The Corporate Transparency Act and the final rule aim at limiting money laundering, terrorist financing, sanctions evasion, and other illicit activities. However, this law and rule will affect many legitimate small businesses and individuals. For example, an LLC created to own and lease a single rental property would be required to file.
Reporting companies include every entity created by filing a document with a Secretary of State or similar office. This includes corporations, LLCs, Limited Liability Limited Partnerships, foreign entities registered to do business by filing a document with a Secretary of State, and any other entity type created by filing a document with a Secretary of State or similar office.

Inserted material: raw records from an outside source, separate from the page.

Approximate values: calculated results with some random noise added.

With the approximate r2SCAN meta-GGA functional, the segregation energy E_seg from the Si0.5Ge0.5 interior for Si0.5Ge0.5 on Ge(001) with a substitutional In impurity (Ge or Si site) at the interface (0.78×10¹⁴ atoms/cm²) (remark: the alloy is an ordered stand-in) works out to about -0.2 eV.
The approximate r2SCAN meta-GGA data give the solute segregation energy ΔE_seg referenced to a bulk-like site in Si for Ga in place of Ge or Si at the interface of Si on Si0.75Ge0.25(001) (0.83×10¹⁴ per cm²) (remark: the alloy is an ordered stand-in) as -0.08 eV.
The approximate HSE06 hybrid DFT data give the segregation energy E_seg from the In0.5Ga0.5As interior for substitutional Cd on the Al, Ga or In site at the In0.5Al0.5As/In0.5Ga0.5As(001) heterointerface (1.44×10¹⁴ atoms/cm²) as about 0.02 eV.
For the segregation energy E_seg from the Si0.5Ge0.5 interior for an interstitial H atom at the Si0.5Ge0.5-on-Ge(001) interface (1.55×10¹⁴ atoms/cm²) (remark: the alloy is an ordered stand-in), the approximate HSE06 hybrid DFT value is about -0.05 eV.
For the segregation energy E_seg from the In0.5Ga0.5P interior of In0.5Ga0.5P on GaAs(001) with H incorporated interstitially at the interface (1.56×10¹⁴ atoms/cm²), approximate HSE06 hybrid DFT yields 0.07 eV.
With the approximate r2SCAN meta-GGA functional, the segregation energy E_seg from the In0.5Ga0.5As interior for In0.5Ga0.5As on InP(001) with F incorporated interstitially at the interface (1.43×10¹⁴ atoms/cm²) works out to about -0.23 eV.
In this work, the segregation energy E_seg from the Si0.5Ge0.5 interior for Si0.5Ge0.5 on Ge(001) with a substitutional Zn impurity (Ge or Si site) at the interface (0.78×10¹⁴ atoms/cm²) (remark: the alloy is an ordered stand-in) at the approximate r2SCAN meta-GGA level is -0.33 eV.
Approximate r2SCAN meta-GGA puts the segregation energy E_seg from the In0.5Ga0.5As interior for substitutional Sb on the As or P site at the In0.5Ga0.5As/InP(001) heterointerface (0.72×10¹⁴ atoms/cm²) at 0.0 eV.
Next is the Ge/Si(110) heterojunction with Li incorporated interstitially at the interface (0.8×10¹⁴ atoms/cm²), where approximate r2SCAN meta-GGA puts the solute segregation energy ΔE_seg referenced to a bulk-like site in Ge at -0.01 eV.
Evaluating the segregation energy E_seg from the GaN interior for Si in place of Al or Ga at the interface of AlN on GaN(0001) (0.71×10¹⁴ per cm²) with approximate r2SCAN meta-GGA gives about 0.26 eV.
The approximate HSE06 hybrid DFT functional places the solute segregation energy ΔE_seg referenced to a bulk-like site in Ge for S replacing Ge or Si at the interface between Ge and the Si(001) substrate (1.69×10¹⁴ atoms/cm²) at about -0.01 eV.

Estimated by a model fitted to DFT

ML-predicted HSE gives Cd on Zr's site next to Nb on Zr's site in monoclinic ZrO2 (space group P21/c) a binding energy of the complex (Cd_Zr^• + Nb_Zr^• ⇌ (Cd_Zr-Nb_Zr)^••, positive = bound) of 0.04 eV.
Surrogate-model predictions

* cubic GaAs, single As vacancy adjacent to the P-on-As substitution: estimated HSE06 binding energy when E_F lies at mid-gap 0.14 eV
* monoclinic ZrO2, first-neighbour pair formed by Cl on the O sublattice and Nb substituting for Zr: ML-predicted HSE06 (remark: shallow levels aren't counted) thermodynamic -1/-2 level above the valence band 5.14 eV
* polar orthorhombic HfO2, interstitial Na atom in the first coordination shell of Ta on the Hf sublattice: ML-estimated HSE06 (remark: shallow levels aren't counted) +2/+1 level relative to the VBM 4.46 eV
* β-Si3N4, Sn at a Si site beside substitutional P on the Si sublattice: surrogate HSE06 pair binding energy at total charge -3 -0.05 eV
* wurtzite GaN (P63mc), O occupying one N site and the K-on-Ga substitution side by side: surrogate HSE06 association energy for K_Ga(0) + O_N(+1) → K_Ga–O_N(+1) 1.21 eV
* bixbyite Y2O3, N interstitial, q = +1: ML-estimated r2SCAN rate-limiting migration barrier 1.7 eV
* C, vacancy-mediated Au_C (V_C partner) [-1], diamond-cubic: ML-estimated r2SCAN migration enthalpy 9.74 eV
* Si2N2O (Cmc21), La on the Si sublattice as a nearest neighbour of substitutional F on the O site: estimated HSE06 (remark: shallow levels aren't counted) transition level above valence band (0/-2) 4.82 eV
* GaSb (F-43m), substitutional Hf on the Ga sublattice diffusing with a Ga vacancy in the -2 charge state, zinc-blende: surrogate HSE06 kinetic barrier to long-range diffusion 1.91 eV
* β-Ga2O3, Ga_i interstitial beside a K atom occupying a Ga site: ML-predicted HSE06 (remark: shallow levels aren't counted) transition level above valence band (+3/+2) 0.4 eV
* tetragonal rutile SnO2, nearest-neighbour configuration of B at a site normally held by Sn and one O atom in an interstitial position: surrogate HSE06 (remark: shallow levels aren't counted) 0/-1 level, VBM-referenced 1.68 eV
* theta-Al2O3 (C2/m), fluorine replacing an oxygen atom paired with a C_i interstitial: surrogate HSE06 (remark: shallow levels aren't counted) transition level for 0/-1 relative to the VBM 4.17 eV
* 2H-AlN, Fe on Al's site next to a vacancy of N: ML-estimated HSE06 binding energy (positive if they attract) (Fe_Al(-1) + v_N(-1) → Fe_Al–v_N(-2)) 1.5 eV
* alpha-quartz SiO2 (P3221), Ge on Si's site next to Te on O's site: ML-estimated HSE06 energy released by the reaction Ge_Si(-1) + Te_O(-1) → Ge_Si–Te_O(-2) 1.33 eV
* HfZrO4 (Pc), substitutional Cd on the Zr site and P on the O sublattice side by side, an ordered alloy: ML-estimated HSE06 (remark: shallow levels aren't counted) +1/-1 ionization level above the VBM 3.06 eV
* wurtzite ZnO, C in place of one O atom paired with a vacancy on the O site: ML-estimated HSE06 binding energy when E_F lies at the conduction band's bottom 0.32 eV
* BN (F-43m), Be_B-Zn_B complex: ML-estimated HSE06 binding energy (positive if they attract) (Be_B(-1) + Zn_B(0) → Be_B–Zn_B(-1)) 0.2 eV
* bulk 2H-MoS2, F on S's site next to interstitial O: ML-predicted HSE06 complex binding energy for total charge 0 0.51 eV
* cuprite Cu2O, nearest-neighbour pair of In at a site normally held by Cu and B occupying one Cu site: ML-HSE06 (remark: shallow levels aren't counted) transition level above valence band (+1/0) 1.3 eV
* zircon-type HfSiO4, lutetium in place of one hafnium atom next to substitutional tungsten on the hafnium sublattice: estimated HSE06 binding energy (positive if they attract) (Lu_Hf(-1) + W_Hf(-3) → Lu_Hf–W_Hf(-4)) -0.83 eV
* rutile TiO2 (P42/mnm), Al on the Ti site next to a Cu interstitial: ML-predicted HSE06 binding energy for E_F pinned at mid-gap 0.41 eV
* InGaZnO4 (P2/m), Si_O substitution beside rhenium at an indium site, an ordered alloy: ML-estimated HSE06 (remark: shallow levels aren't counted) 0/-1 level, VBM-referenced 2.89 eV
* germanium, complex of one Au atom in place of a host Ge atom and the Zn_Ge substitutional defect at nearest-neighbour separation: ML-HSE06 (remark: shallow levels aren't counted) -2/-3 level relative to the VBM 0.72 eV
* 3C-SiC (F-43m), B_Si-Be_Si pair: ML-HSE06 energy lowering upon pairing, B_Si(-1) + Be_Si(0) → B_Si–Be_Si(-1) 0.54 eV
* cubic InP (F-43m), interstitial Cl next to interstitial F: ML-estimated HSE06 (remark: shallow levels aren't counted) energy of the 0/-2 transition above the valence band top 1.22 eV
* zinc-blende AlAs, nearest-neighbor pair of interstitial chromium and interstitial beryllium: estimated HSE06 fixed-charge binding energy for Be_i(0) + Cr_i(0) → Be_i–Cr_i(0) 0.71 eV
* litharge-type SnO, Cr_int in the +1 charge state: estimated HSE06 migration barrier 0.73 eV
* bixbyite In2O3, Be_In-Mg_In complex: ML-estimated HSE06 binding energy with pair and constituents neutral 0.93 eV
* In0.5Ga0.5As, with In and Ga in alternate (001) planes (the real alloy is mostly random), K substituting for Ga and one Ga atom in place of a host As atom on neighbouring sites: ML-HSE06 (remark: shallow levels aren't counted) transition level for +1/0 relative to the VBM 0.25 eV
* hexagonal La2O3, substitutional P on the O sublattice diffusing with a O vacancy, q = +3: ML-estimated r2SCAN migration barrier 1.44 eV
* silicon, interstitial Cu and a single Pd atom replacing Si on neighbouring sites: surrogate HSE06 pair binding energy at total charge -1 1.05 eV
* BAs, interstitial Pt atoms in the +2 charge state, zinc-blende: surrogate r2SCAN migration barrier 1.78 eV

The Corporate Transparency Act (CTA) created exemptions for certain reporting companies already subject to considerable federal or state regulations. The following list is a sample of the 23 exemptions but does not include all the exemptions:
- Publicly-traded companies
- Banks and credit unions
- Money services businesses
- Securities brokers and dealers
- Tax-exempt entities
- Insurance companies
- Public utilities
“Large operating companies” are also exempt. To qualify, three conditions must all be met by the entity:
- Employ more than 20 full-time employees in the U.S.;
- Have an operating presence at a physical office in the U.S.; and
- Filed a federal income tax or information return in the U.S. for the previous year with more than $5 million in gross receipts or sales.
Any large operating companies that fail to meet all three conditions in the future are required to comply and file the report with FinCEN.
What action is needed?
A reporting company created before January 1, 2024, must provide information about the company and its beneficial owners. Reporting companies created on or after January 1, 2024, must provide information about the company, beneficial owners, and its company applicants.
The report must include the reporting company’s full legal name, any trade or doing business as names, the complete current street address of the principal place of business, jurisdiction of formation, and taxpayer identification number.
A beneficial owner is an individual who either exercises substantial control over the reporting company or owns/controls at least 25% of its ownership interest. A company applicant is the individual who files the document that creates the reporting company and the individual responsible for directing or controlling the filing if more than one individual is involved in the document filing.
For each beneficial owner or company applicant, the report must include their legal name, date of birth, current residential address, unique identifying number and issuing jurisdiction, and an image of the document used for the identifying number and issuing jurisdiction response (U.S. passport, state ID document, driver’s license, foreign passport, etc.)
What are the deadline and consequences?
A reporting company created before January 1, 2024, must file its initial BOI report no later than January 1, 2025. For reporting companies created on or after January 1, 2024, they must file a report within 30 days of receiving actual or public notice that its creation is effective. BOI reports, and all updates or corrections will be filed with the FinCEN through an online system available on their website. BOI reports will not be accepted before January 1, 2024.
The CTA included criminal and civil penalties for individuals who knowingly provide false or fraudulent information in connection with the beneficial ownership report and entities that fail to comply with reporting requirements. Civil fines of $500 per day for as long as reports remain inaccurate are possible. Failure to comply may also result in two years in jail or a $10,000 fine.